EXERCISE AIM >>
List every baseball player the zone rating post below mentions by name, giving each name as it first appears there.

STUDY TEXT >>
=== Begin Enclosure ===
Tuesday, June 26, 2007

Zoning In On The Problem

Defensive statistics remain the Holy Grail of sabrmetrics. While any schmo can come up with a way of estimating offensive output, finding a single stat that isolates the play of an individual fielder has proven to be elusive. While they're still crunching, we're left to consider the ones they have, and one of the best -- though far from perfect -- is zone rating.

I won't bore you with all the details. (If you're a sicko who's interested, start here for some background, then follow the links!)

Essentially, numbers-crunching baseball haters have divided the field into distinct regions (zones, duh!), and they track where balls go, giving credit to fielders who make plays in their specified zones. So, if Dmitri Young has 10 balls hit right at him, and 5 of them skip under his glove, he'd have a zone rating of .500. Pretty simple, right?

The wrinkle in the stat, and where THT has improved it a bit (using work and numbers from some other smart people), is that fielders only receive credit for certain areas. So let's say that Nook Logan ranges way over to get a ball in the gap, saving a double, there's a chance that it wouldn't be 'in his zone' under the definition of the stat, and he wouldn't get any credit. Sounds pretty silly, huh?

THT now tells us how many balls players get to that they weren't credited with, so we can see if good ol' Nook is a ball stealin' machine.

Let's start with the big picture first. If you scroll to the bottom here, you'll see the team's defensive stats.

There, you can see that the Nats are actually below the league average in unearned runs. You also see that they're near the top in throwing errors -- thanks, Dmitri!

But it's the set of columns to the right that are interesting. It provides the team's zone rating, and then breaks it further down into infield and outfield.

Team-wise, they're one of the 5 or 6 least efficient defenses in terms of converting their zoned balls into outs. They're also not especially adept at getting to other balls, as their out-of-zone (OOZ) plays is league average.

The breakdown of infield/outfield shows that it's basically on the infield's backs. They're way below average on zone, and they've gotten to about 10 fewer OOZ balls than the average infield. The outfield, as you'd probably expect, does much better here.

So let's break it down a bit further.

Here's first base. Dmitri Young has turned just 67% of the balls hit to him into outs, which is better than only one other fielder (the usually reliable Derrek Lee). You can see there, too, what makes Albert Pujols so special: the man can field!

Here's the list of qualified 2B. Because of the time-sharing on the infield, neither Belliard nor Lopez qualify. But Lopez is at .817 with 11 OOZ and Belliard is at a terrific .851 with 10 OOZ plays. Lopez would be among the trailers, Belliard just on the high side of average.

On its own, Zimmerman's rating isn't special, but then you look at the number of out-of-zone plays he makes, and you see what's terrific about him. He's made 12 errors, but 7 of those have come on throws, some of which a more sure-handed 1B might've been able to save him on. Plus, he's second in the league in double plays, with 19. Despite the errors, he's solid.

Here's the list of qualified shortstops. Guzman and Lopez are virtually identical. Guzman is at .786 with 11 OOZ and Lopez is .779 with 7. Both of those, unfortunately, are at the very bottom of the league, as anyone who's watched the two of them field can attest. They're not making the plays they should make, and their combined 18 OOZ plays would be at the bottom of the table, too.
=== End Enclosure ===
INPUT DATA >>
=== Begin Enclosure ===
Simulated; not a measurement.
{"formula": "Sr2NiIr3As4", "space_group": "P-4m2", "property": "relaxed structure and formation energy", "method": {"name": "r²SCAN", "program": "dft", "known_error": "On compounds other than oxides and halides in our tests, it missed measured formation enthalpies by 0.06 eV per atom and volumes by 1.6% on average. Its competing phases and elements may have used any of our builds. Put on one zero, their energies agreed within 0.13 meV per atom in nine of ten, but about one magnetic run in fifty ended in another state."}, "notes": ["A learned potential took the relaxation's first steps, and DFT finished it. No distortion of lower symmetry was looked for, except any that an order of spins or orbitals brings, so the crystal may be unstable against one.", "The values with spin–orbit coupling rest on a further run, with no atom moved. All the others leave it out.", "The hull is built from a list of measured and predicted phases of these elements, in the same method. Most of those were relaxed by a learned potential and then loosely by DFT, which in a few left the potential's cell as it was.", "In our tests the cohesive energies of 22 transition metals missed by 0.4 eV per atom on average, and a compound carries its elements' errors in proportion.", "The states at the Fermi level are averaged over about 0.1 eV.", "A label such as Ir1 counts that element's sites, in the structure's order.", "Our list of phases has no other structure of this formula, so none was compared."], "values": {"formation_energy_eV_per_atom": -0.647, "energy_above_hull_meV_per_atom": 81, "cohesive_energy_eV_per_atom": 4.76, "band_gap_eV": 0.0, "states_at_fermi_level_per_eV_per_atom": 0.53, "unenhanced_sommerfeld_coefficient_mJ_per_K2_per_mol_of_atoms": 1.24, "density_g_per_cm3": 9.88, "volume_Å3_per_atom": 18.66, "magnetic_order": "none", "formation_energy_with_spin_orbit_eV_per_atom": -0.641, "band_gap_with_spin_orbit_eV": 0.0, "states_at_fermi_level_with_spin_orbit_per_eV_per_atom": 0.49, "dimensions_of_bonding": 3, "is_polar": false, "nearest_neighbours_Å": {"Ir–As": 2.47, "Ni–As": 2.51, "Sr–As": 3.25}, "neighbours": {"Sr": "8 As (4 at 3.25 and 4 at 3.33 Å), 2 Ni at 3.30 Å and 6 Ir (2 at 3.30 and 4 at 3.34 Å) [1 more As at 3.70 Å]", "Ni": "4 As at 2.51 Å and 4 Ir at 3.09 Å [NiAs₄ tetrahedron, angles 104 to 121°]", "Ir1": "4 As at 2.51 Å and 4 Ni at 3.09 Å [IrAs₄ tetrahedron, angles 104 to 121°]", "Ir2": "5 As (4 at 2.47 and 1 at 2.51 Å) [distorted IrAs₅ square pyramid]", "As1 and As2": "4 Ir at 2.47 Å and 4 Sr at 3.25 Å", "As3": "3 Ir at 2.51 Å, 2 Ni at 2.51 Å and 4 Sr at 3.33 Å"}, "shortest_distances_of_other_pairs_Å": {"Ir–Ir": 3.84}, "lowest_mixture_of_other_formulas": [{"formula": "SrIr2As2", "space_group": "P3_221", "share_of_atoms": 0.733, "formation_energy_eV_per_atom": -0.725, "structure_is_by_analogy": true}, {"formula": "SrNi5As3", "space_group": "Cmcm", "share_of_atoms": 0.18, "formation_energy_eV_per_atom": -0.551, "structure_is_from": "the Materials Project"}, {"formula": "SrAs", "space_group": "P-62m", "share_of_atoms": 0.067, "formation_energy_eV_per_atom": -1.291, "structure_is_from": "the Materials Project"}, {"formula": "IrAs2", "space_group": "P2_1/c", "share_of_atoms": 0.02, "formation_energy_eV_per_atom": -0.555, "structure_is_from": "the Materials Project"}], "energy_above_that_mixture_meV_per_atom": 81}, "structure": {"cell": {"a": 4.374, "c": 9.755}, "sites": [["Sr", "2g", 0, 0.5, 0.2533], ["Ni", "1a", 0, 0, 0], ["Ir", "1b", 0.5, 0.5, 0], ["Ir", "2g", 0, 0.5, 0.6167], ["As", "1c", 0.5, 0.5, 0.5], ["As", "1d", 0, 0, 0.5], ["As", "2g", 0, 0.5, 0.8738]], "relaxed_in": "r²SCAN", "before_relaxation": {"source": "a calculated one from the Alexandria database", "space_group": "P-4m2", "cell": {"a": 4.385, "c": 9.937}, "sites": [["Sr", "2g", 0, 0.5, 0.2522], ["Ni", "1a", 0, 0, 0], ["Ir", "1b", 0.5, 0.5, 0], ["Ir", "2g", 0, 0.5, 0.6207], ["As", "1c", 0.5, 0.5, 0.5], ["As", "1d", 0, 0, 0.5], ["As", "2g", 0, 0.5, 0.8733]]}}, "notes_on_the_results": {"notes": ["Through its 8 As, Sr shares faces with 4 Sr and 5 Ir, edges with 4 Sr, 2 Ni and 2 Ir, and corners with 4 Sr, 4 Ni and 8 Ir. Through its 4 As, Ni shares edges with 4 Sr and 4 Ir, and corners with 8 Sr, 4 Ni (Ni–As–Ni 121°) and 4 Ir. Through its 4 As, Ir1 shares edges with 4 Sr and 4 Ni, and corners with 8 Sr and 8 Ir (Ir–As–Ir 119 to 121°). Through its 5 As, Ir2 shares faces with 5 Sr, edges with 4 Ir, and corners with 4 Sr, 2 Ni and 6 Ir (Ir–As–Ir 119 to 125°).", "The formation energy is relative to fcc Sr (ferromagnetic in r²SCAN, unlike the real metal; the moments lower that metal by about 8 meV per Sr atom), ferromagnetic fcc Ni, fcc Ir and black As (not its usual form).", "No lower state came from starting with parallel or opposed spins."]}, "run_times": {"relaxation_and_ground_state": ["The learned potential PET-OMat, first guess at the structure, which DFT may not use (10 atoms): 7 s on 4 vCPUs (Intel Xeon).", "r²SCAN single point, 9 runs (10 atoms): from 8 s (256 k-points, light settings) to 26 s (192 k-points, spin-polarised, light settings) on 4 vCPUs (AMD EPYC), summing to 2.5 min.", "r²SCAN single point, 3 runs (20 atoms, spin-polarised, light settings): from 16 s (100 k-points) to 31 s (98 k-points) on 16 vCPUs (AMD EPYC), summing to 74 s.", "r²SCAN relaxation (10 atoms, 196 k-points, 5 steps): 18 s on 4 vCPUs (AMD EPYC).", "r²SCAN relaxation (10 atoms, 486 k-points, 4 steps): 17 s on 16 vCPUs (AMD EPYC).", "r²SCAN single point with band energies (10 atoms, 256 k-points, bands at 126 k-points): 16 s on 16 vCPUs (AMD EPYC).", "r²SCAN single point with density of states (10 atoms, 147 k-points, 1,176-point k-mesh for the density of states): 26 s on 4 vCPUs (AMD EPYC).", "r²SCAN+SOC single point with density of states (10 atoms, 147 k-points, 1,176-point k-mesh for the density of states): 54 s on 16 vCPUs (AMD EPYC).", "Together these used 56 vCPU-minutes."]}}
=== End Enclosure ===
ANSWER SECTION >>
Dmitri Young, Nook Logan, Derrek Lee, Albert Pujols, Belliard, Lopez, Zimmerman, Guzman